→ **PASSAGE FOR REVIEW**
Motorcycling lost one of its brightest stars on August 5th, 2011 when legendary AMA Hall-of Fame racer and two-time National champion Gary Nixon died after suffering a heart attack July 29th. He was 70 years old.

Nixon represented an era of motorcycle racing dominated by enthusiasts, not corporations or highly paid professional athletes. Nixon and his racing buddies—other legends like Malcolm Smith, Dave Aldana, Mert Lawill, Mark Brelsford and Jay Springsteen—were hard-working, blue-collar guys. No air-conditioned trailers, nutritionists or hours of training on mountain bikes and in gyms for these guys. Often, they would drive hundreds—thousands—of miles in their Econolines, and tune their own bikes. Riding with injuries was the norm, not the exception. There was no harder competitor than Gary Nixon.

An Oklahoma native, Nixon got his start racing in the late 1950s at the age of 17, winning both hare scrambles and drag races thanks to his diminutive stature. He began racing AMA nationals in 1958 and by the early ’60s was a force to be reckoned with, winning his first national in 1963. By ’66 he was the runner up to Fred Merkel—and in 1967 he was Daytona winner and AMA Grand National champion, something he repeated in 1968.

His later years were less spectacular, but no less colorful. Injuries steered him to roadracing (he rode for three years with an 18-inch steel rod in his leg), and he became known as a very competitive roadracer. In 1976 he represented the USA in the World Formula 750 series, but was robbed of a championship by a controversial ruling by the organization’s governing body.

He officially retired after 22 years of professional racing, but that didn’t mean he ever really hung up his racing leathers. That giant number 9 was trotted out for vintage races, track days, celebrity events and many other appearances, and nobody who rode with him can say he ever really slowed down much. Those who knew him personally would tell you he always found a way to have a good time.

My memory of Nixon is from a Kawasaki press day at Infineon Raceway in Sonoma, California in 2007. Nixon and Pair O’ Nines racing teammate Jimmy Filice were there with their Kawasaki Moto-ST racebikes. Gary was still a youthful personality, fast on the track and absolutely fascinating to talk to, even if the profanity burned my delicate ears.

I first heard of Nixon when I watched Bruce Brown’s moto-classic On Any Sunday. I’m going to pay tribute to him—and Lawill, Brelsford, Aldana and all the rest—by cuing up my copy of the film, opening a beer (or maybe a bottle of scotch) and thinking about why we ride. Not for money, fame or glory, but for the sheer joy of it. I may even cry a little.

→ **REQUIRED ACTION**
According to the Gary Nixon tribute, in which year did Nixon win his first national?

→ **GIVEN ENTRIES**
NaCuAl2Se4 in I-4 was studied in LC-ωPBE (remark: without LO-TO splitting), where its highest optical phonon frequency at Γ equals 389 cm-1.
Within SevenNet-l3i5 (machine-learned potential), Pb4ZnS4Se in R3m (remark: without LO-TO splitting) is found to have a highest optical phonon frequency at Γ of 238 cm-1.
ordered Ga0.5Al0.5BN2 in Pm was studied in r2SCAN meta-GGA (remark: without LO-TO splitting), where its highest optical phonon frequency at Γ equals 1016 cm-1.
NbSi4C5 in I-4 was studied in GFN1-xTB (tight binding) (remark: without LO-TO splitting), where its highest optical phonon frequency at Γ equals 717 cm-1.
Within PET-OMAD-S (machine-learned potential), Tl6MoO12 in R-3 (remark: without LO-TO splitting) is found to have a highest optical phonon frequency at Γ of 753 cm-1.
Within HSEsol, Ca2VN3 in C2/c (at the lattice parameters of Ca2NbN3) (remark: without LO-TO splitting) is found to have a highest optical phonon frequency at Γ of 786 cm-1.
IrAg2CuAl4 in P3m1 was studied in HSE06 hybrid DFT (remark: without LO-TO splitting), where its highest optical phonon frequency at Γ equals 375 cm-1.
Within DFT (PBEsol), Mg2OS in Pmmn (2 GPa) (remark: without LO-TO splitting) is found to have a highest optical phonon frequency at Γ of 618 cm-1.
Within HSE06 hybrid DFT, Mg2PH in R-3m (remark: without LO-TO splitting) is found to have a highest optical phonon frequency at Γ of 732 cm-1.
Within r2SCAN meta-GGA, In5PAs2Sb2 in Imm2 (+2.4% shear strain between [100] and [001]) (remark: without LO-TO splitting) is found to have a highest optical phonon frequency at Γ of 307 cm-1.
InGa3PSb3 in P3m1 (+2% uniaxial strain along [0001]) was studied in r2SCAN meta-GGA (remark: without LO-TO splitting), where its highest optical phonon frequency at Γ equals 329 cm-1.
AgAlSnSe4 in I-4 was studied in DFT (PBEsol) (remark: without LO-TO splitting), where its highest optical phonon frequency at Γ equals 357 cm-1.
Within vdW-DF2, Na2CdSbH in P4/mmm (remark: without LO-TO splitting) is found to have a highest optical phonon frequency at Γ of 745 cm-1.
ordered HfS1.25Te0.75 in P3m1 was studied in rVV10 (remark: without LO-TO splitting), where its highest optical phonon frequency at Γ equals 304 cm-1.
Within DFT (PBEsol), HfSiC2 in P63mc (remark: without LO-TO splitting) is found to have a highest optical phonon frequency at Γ of 839 cm-1.
Within optPBE-vdW, V2CuGa in Pmmm (remark: without LO-TO splitting) is found to have a highest optical phonon frequency at Γ of 277 cm-1.
IrPtCuGa in F-43m was studied in DFT (PBEsol) (remark: without LO-TO splitting), where its highest optical phonon frequency at Γ equals 215 cm-1.
Within HSE06 hybrid DFT, Cs2SrCdBi2 in P-4m2 (remark: without LO-TO splitting) is found to have a highest optical phonon frequency at Γ of 138 cm-1.
MgPb3Se3Te in R3m (at the lattice parameters of CdPb3Se3Te) was studied in HSE06 hybrid DFT (remark: without LO-TO splitting), where its highest optical phonon frequency at Γ equals 266 cm-1.
Within DFT (PBEsol), La8AgAuAl2 in I4/mmm (shear strain of +3% between the [100] and [001] directions) (remark: without LO-TO splitting) is found to have a highest optical phonon frequency at Γ of 226 cm-1.
TaPd6Al in P4/mmm was studied in MACE-MPA-0 (machine-learned potential) (remark: without LO-TO splitting), where its highest optical phonon frequency at Γ equals 230 cm-1.
Within PET-OMat-S (machine-learned potential), D019 Ti3Sn (remark: without LO-TO splitting) is found to have a highest optical phonon frequency at Γ of 259 cm-1.
Within DFT (PBEsol), PdRhIn2 in Fm-3m (remark: without LO-TO splitting) is found to have a highest optical phonon frequency at Γ of 161 cm-1.
GeSnS2Se2 in Pm was studied in rVV10 (remark: without LO-TO splitting), where its highest optical phonon frequency at Γ equals 304 cm-1.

→ **EXERCISE OUTPUT**
1963